Mr. Karzai, who cried during Tuesday's speech as he recounted Afghanistan's woes, has made the pursuit of a peace deal his key priority. This outreach had been met with hostility by many leaders of Afghanistan's ethnic minorities, who fear Mr. Karzai, a Pashtun, is willing to make to make too many concessions to the mostly Pashtun insurgents.
In response to those concerns, the new council's 68 members include some of the fiercest opponents of accommodating the Taliban, such as ethnic Hazara strongman Mohammed Mohaqeq and Uzbek leader Norullah Saadat, in addition to former Taliban officials and some of the country's most influential warlords and clerics.
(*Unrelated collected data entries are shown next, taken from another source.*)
Calculated properties

dittmarite-type KMnPO4·H2O by r2SCAN+U (remark: has imaginary modes; without LO-TO splitting) -> ω_max(Γ) 3567 1/cm
AgMg2InTe4 (No. 121) by r2SCAN+rVV10 (remark: without LO-TO splitting) -> ω_max(Γ) 258 1/cm
AgBi5Se8 (No. 216) by r2SCAN+rVV10 (remark: without LO-TO splitting) -> ω_max(Γ) 191 1/cm
(H3O)Nd(SO4)2 (P21/c) by r2SCAN+rVV10 (remark: without LO-TO splitting) -> ω_max(Γ) 3296 1/cm
KSb2(PO4)(SO4)2 (No. 2) by DFT (r2SCAN) (remark: without LO-TO splitting) -> ω_max(Γ) 1271 1/cm
NaCoRuCl6 (No. 5) by r2SCAN+U (remark: without LO-TO splitting) -> ω_max(Γ) 312 1/cm
Lu2ZnO4 (No. 12) by DFT (r2SCAN) (remark: without LO-TO splitting) -> ω_max(Γ) 710 1/cm
GeVO4 (No. 82) by r2SCAN+U (remark: without LO-TO splitting) -> ω_max(Γ) 918 1/cm
Al2SnSe4 (No. 66) by r2SCAN+rVV10 (remark: has imaginary modes; without LO-TO splitting) -> ω_max(Γ) 428 1/cm
ZrP2S6 (No. 84) by DFT (r2SCAN) (remark: without LO-TO splitting) -> ω_max(Γ) 633 1/cm
BaSrTi2N4 (P4mm) by DFT (r2SCAN) (remark: without LO-TO splitting) -> ω_max(Γ) 808 1/cm
SrMnF4 (I41/a) by r2SCAN+U (remark: without LO-TO splitting) -> ω_max(Γ) 420 1/cm
AlSbO3 (No. 148) by r2SCAN+rVV10 (remark: without LO-TO splitting) -> ω_max(Γ) 785 1/cm
Ba3Sb2S7 (No. 15) by r2SCAN+rVV10 (remark: without LO-TO splitting) -> ω_max(Γ) 492 1/cm
KFeBr3 (No. 62) by r2SCAN+U+rVV10 (remark: without LO-TO splitting) -> ω_max(Γ) 239 1/cm
ice XI (H2O) by r2SCAN+rVV10 (remark: without LO-TO splitting) -> ω_max(Γ) 3393 1/cm [experiment: H2O (I41/amd): highest zone-centre phonon 3477 cm⁻¹ (powder, 100 K, Raman scattering)]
Simulation summary

O at the coincidence interface of Cu(111) with O-terminated α-quartz SiO2(0001), 1 solute per 0.66 nm², 4:1 surface unit cell match, twist angle 0°, SiO2 strain 2.8% and 2.8% by r2SCAN (remark: not checked against measurements; an idealized interface, with no sites tried inside the SiO2; the conductor would break within itself first; the bare oxygen-rich face may have a lower form) => surface segregation energy of an interstitial solute from bulk Cu onto the Cu fracture surface (< 0 when bound) -2.45 eV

Mr. Karzai's spokesman, Waheed Omar, said the new council will be the sole agency negotiating with the Taliban, and the government won't undertake any back-channel talks. Over the past two years, Mr. Karzai's representatives and the United Nations repeatedly attempted to engage the Taliban, but these preliminary secret discussions bore little fruit. The most promising contacts, involving the Taliban's second-in-command, Mullah Abdul Ghani Baradar, ended abruptly after Mr. Baradar was arrested by Pakistani intelligence in February. He remains in Pakistani custody.
In Tuesday's speech, a visibly distraught Mr. Karzai appealed to the Taliban to end the widening war. "If they consider themselves from this land, if they see themselves as Muslim and Afghan, they should accept the constitution and come to us," Mr. Karzai said.
The Afghan president's rambling address, broadcast live on television, lamented the suffering, illiteracy and poverty caused by 30 years of war. Mr. Karzai started crying as he explained that he wants his young son Mirwais to grow up as an Afghan in Kabul and become a doctorand not to have to emigrate.
American officials have endorsed Mr. Karzai's peace quest, saying a similar approach to Sunni insurgents in Iraq helped drastically diminish the level of violence there. U.S. Army Gen. David Petraeus, the commander of U.S.-led coalition troops here, told reporters on Monday that "very high-level Taliban leaders" have already reached out to Mr. Karzai's administration.
The Taliban, however, rejected on Tuesday Gen. Petraeus's statement as "baseless," saying the insurgent movement won't take part in any negotiations as long as U.S.-led foreign forces remain in the country.
"It is the propaganda of the Americans to cover their failure in Afghanistan, and to show their people that they are successful in the war," the Afghan Taliban spokesman, Zabihullah Mujahed, said in a phone interview Tuesday. "The Islamic Emirate of Afghanistan has not had any contact with the Afghan government or the foreigners for peace talks."
On Tuesday morning, a bomb hidden in a parked motorbike exploded near a convoy carrying the deputy governor of the eastern Ghazni province, Kazem Allahyar, Afghan officials said. The bomb killed Mr. Allahyar, his son, two nephews, and two bodyguards. Mr. Muhajed, the Taliban spokesman, claimed responsibility.
Afghan government officials are routinely targeted by the insurgents, who have mounted hundreds of assassination attempts against public servants across the violence-wracked southern and eastern provinces of the country in recent months.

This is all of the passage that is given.